> Exercise goal:
Copy each line below in which the string "System" occurs.
[[ Data open ]]
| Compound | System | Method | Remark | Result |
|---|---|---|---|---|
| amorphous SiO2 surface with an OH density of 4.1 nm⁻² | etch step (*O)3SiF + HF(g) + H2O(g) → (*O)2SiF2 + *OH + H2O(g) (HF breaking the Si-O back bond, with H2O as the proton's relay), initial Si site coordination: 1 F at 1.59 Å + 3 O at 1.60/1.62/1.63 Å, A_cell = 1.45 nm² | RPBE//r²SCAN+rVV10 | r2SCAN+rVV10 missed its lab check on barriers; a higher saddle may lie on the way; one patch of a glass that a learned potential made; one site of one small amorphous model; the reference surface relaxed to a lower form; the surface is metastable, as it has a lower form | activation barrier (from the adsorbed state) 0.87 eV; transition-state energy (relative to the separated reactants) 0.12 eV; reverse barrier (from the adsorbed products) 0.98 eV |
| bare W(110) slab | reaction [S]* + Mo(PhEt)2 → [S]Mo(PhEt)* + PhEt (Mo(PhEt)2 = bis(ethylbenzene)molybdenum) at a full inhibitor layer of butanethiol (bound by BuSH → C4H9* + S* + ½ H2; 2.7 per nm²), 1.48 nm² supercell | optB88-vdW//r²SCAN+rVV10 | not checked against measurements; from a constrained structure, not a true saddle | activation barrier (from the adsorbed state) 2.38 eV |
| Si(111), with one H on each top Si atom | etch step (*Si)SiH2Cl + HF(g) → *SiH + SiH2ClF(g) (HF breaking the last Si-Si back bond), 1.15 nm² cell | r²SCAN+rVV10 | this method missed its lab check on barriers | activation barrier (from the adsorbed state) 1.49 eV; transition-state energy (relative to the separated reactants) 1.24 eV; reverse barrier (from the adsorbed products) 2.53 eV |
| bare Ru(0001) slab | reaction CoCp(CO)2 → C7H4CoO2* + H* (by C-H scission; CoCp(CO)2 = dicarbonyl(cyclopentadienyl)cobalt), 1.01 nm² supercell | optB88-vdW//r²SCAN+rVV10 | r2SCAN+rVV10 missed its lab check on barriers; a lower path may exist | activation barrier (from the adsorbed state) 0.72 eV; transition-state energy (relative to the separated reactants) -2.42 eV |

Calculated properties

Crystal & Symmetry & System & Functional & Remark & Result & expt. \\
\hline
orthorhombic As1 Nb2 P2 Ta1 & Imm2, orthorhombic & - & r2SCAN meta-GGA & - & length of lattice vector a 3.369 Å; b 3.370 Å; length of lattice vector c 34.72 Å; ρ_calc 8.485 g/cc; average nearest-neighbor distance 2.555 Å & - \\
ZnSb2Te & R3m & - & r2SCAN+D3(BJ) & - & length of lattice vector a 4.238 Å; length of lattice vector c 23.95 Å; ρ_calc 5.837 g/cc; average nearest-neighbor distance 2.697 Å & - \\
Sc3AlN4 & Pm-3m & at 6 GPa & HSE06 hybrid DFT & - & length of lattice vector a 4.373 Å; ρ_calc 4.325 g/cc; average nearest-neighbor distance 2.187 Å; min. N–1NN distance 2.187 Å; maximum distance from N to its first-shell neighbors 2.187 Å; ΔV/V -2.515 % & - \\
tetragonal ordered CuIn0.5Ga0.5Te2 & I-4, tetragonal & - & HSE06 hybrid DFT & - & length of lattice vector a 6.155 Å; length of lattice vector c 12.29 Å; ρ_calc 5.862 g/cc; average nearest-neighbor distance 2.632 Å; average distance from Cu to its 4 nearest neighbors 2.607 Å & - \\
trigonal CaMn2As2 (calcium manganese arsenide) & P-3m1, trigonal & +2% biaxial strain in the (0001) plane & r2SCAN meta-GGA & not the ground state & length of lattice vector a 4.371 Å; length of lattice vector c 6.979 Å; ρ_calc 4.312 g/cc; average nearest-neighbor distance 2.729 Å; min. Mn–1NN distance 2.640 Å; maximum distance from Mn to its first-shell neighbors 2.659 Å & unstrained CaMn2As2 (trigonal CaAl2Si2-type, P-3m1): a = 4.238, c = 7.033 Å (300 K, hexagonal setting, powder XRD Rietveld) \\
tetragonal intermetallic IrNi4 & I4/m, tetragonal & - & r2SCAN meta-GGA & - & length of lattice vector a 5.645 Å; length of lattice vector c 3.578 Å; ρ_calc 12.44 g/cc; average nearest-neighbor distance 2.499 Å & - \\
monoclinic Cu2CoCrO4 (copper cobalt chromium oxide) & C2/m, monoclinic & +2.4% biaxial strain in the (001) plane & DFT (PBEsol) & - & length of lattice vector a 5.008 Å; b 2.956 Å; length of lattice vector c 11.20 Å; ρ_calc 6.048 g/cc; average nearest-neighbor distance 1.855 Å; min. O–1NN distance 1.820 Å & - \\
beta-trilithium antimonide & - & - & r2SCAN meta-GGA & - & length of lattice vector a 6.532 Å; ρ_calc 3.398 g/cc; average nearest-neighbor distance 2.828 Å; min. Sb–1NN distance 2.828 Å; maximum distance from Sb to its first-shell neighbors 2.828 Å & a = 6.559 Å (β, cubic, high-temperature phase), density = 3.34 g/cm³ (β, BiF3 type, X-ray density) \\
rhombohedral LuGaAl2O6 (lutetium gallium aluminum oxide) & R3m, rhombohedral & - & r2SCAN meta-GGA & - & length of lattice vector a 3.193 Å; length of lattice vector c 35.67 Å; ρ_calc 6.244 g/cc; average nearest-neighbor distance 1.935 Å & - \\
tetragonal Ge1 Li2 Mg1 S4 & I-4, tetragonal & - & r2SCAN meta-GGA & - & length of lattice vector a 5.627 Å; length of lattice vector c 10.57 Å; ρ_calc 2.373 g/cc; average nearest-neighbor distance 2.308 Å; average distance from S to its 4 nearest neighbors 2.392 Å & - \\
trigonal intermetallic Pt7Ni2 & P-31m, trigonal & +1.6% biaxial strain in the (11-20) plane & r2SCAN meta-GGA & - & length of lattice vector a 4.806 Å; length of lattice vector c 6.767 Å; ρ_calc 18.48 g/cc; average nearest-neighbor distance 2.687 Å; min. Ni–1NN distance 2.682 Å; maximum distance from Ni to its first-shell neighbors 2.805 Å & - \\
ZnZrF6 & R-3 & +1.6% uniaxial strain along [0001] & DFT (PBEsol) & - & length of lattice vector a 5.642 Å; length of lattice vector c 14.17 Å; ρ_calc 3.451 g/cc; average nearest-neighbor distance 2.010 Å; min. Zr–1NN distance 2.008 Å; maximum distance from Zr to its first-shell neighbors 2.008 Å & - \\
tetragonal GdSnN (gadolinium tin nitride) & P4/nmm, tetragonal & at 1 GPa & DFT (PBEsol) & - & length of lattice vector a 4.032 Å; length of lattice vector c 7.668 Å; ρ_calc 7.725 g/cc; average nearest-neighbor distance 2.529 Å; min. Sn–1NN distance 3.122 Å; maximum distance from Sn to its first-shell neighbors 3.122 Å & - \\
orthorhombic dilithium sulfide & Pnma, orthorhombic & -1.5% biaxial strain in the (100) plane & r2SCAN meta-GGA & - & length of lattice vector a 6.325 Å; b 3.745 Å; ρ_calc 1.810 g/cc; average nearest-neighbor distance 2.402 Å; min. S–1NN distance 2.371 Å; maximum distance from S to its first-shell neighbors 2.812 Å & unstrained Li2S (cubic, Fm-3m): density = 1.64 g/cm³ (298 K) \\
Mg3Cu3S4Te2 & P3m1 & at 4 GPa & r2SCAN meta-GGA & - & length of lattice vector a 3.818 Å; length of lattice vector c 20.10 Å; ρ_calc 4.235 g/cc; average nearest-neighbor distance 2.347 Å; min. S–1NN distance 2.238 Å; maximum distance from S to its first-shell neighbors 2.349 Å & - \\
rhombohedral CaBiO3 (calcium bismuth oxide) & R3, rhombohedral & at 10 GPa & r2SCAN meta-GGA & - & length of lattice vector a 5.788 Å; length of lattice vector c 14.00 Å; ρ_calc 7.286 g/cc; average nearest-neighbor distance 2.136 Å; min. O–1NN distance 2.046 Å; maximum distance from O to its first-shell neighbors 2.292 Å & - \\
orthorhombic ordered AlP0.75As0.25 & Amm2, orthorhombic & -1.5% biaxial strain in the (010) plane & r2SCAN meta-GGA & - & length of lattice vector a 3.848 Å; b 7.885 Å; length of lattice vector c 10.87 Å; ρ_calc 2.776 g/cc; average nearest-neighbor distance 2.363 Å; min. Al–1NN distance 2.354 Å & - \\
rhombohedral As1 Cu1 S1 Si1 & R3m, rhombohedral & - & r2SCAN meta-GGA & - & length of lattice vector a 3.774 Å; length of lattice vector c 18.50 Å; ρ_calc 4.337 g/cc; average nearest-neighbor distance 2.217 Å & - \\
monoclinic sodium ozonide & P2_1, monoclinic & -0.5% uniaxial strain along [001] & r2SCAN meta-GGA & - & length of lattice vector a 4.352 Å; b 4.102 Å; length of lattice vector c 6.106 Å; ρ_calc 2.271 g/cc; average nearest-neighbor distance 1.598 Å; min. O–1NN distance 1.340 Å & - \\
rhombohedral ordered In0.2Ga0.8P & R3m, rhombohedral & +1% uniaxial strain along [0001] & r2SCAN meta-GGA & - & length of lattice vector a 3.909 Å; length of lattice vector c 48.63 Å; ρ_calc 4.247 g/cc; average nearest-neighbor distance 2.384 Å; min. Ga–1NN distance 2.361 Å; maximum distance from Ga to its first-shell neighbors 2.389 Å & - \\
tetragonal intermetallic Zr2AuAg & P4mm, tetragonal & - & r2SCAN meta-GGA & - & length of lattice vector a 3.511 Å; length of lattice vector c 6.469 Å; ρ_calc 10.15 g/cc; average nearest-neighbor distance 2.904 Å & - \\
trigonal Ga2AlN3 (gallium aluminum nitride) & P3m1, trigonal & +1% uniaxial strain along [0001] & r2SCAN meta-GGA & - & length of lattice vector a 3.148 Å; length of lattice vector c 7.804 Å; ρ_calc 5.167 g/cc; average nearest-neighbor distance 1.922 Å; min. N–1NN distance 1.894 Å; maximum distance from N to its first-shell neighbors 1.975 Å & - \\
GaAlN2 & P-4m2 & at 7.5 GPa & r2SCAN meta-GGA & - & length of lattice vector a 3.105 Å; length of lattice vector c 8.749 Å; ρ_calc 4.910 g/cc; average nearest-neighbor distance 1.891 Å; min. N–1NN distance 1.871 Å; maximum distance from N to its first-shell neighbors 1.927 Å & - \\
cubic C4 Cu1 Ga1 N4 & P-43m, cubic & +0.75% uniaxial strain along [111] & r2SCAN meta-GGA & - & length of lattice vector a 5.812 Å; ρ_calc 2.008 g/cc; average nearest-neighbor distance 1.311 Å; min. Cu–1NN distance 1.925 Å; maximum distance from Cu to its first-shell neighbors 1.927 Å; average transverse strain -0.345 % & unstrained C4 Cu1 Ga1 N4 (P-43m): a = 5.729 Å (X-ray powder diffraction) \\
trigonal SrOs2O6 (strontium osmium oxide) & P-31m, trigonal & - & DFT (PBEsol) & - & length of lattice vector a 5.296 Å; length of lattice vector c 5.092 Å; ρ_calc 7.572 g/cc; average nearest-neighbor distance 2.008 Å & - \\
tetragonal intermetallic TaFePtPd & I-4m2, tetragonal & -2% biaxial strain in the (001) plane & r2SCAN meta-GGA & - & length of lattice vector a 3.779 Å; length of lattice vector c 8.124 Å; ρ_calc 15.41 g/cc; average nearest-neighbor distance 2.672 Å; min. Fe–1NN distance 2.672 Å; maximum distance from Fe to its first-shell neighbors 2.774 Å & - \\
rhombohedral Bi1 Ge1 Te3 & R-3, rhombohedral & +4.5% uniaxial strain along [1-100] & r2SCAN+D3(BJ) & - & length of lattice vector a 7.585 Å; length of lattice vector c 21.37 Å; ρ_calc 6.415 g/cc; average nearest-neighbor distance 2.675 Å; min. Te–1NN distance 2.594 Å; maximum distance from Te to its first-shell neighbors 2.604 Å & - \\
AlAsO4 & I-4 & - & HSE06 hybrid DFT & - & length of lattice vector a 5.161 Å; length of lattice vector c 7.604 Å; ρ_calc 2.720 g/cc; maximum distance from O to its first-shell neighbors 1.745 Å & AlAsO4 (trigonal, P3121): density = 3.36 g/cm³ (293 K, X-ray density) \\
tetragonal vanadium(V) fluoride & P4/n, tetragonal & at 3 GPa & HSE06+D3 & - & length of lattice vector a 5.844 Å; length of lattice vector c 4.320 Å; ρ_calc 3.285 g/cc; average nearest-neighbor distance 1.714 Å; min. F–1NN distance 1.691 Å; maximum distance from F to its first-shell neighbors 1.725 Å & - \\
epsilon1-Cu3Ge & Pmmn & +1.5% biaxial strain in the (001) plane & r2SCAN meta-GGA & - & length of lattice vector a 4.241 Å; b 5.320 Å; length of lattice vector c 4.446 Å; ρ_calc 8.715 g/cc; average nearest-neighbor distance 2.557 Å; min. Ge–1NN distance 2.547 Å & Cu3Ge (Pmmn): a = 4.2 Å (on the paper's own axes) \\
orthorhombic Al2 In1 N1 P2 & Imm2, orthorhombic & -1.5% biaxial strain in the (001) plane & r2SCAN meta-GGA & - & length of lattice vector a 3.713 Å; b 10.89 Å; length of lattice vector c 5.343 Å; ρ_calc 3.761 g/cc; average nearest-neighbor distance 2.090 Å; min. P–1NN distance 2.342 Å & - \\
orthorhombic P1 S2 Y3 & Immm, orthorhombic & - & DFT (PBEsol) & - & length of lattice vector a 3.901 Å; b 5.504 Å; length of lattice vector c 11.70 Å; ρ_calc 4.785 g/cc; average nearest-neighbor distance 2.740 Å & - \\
[[ Data closed ]]
> Task output:
| Compound | System | Method | Remark | Result |
Crystal & Symmetry & System & Functional & Remark & Result & expt. \\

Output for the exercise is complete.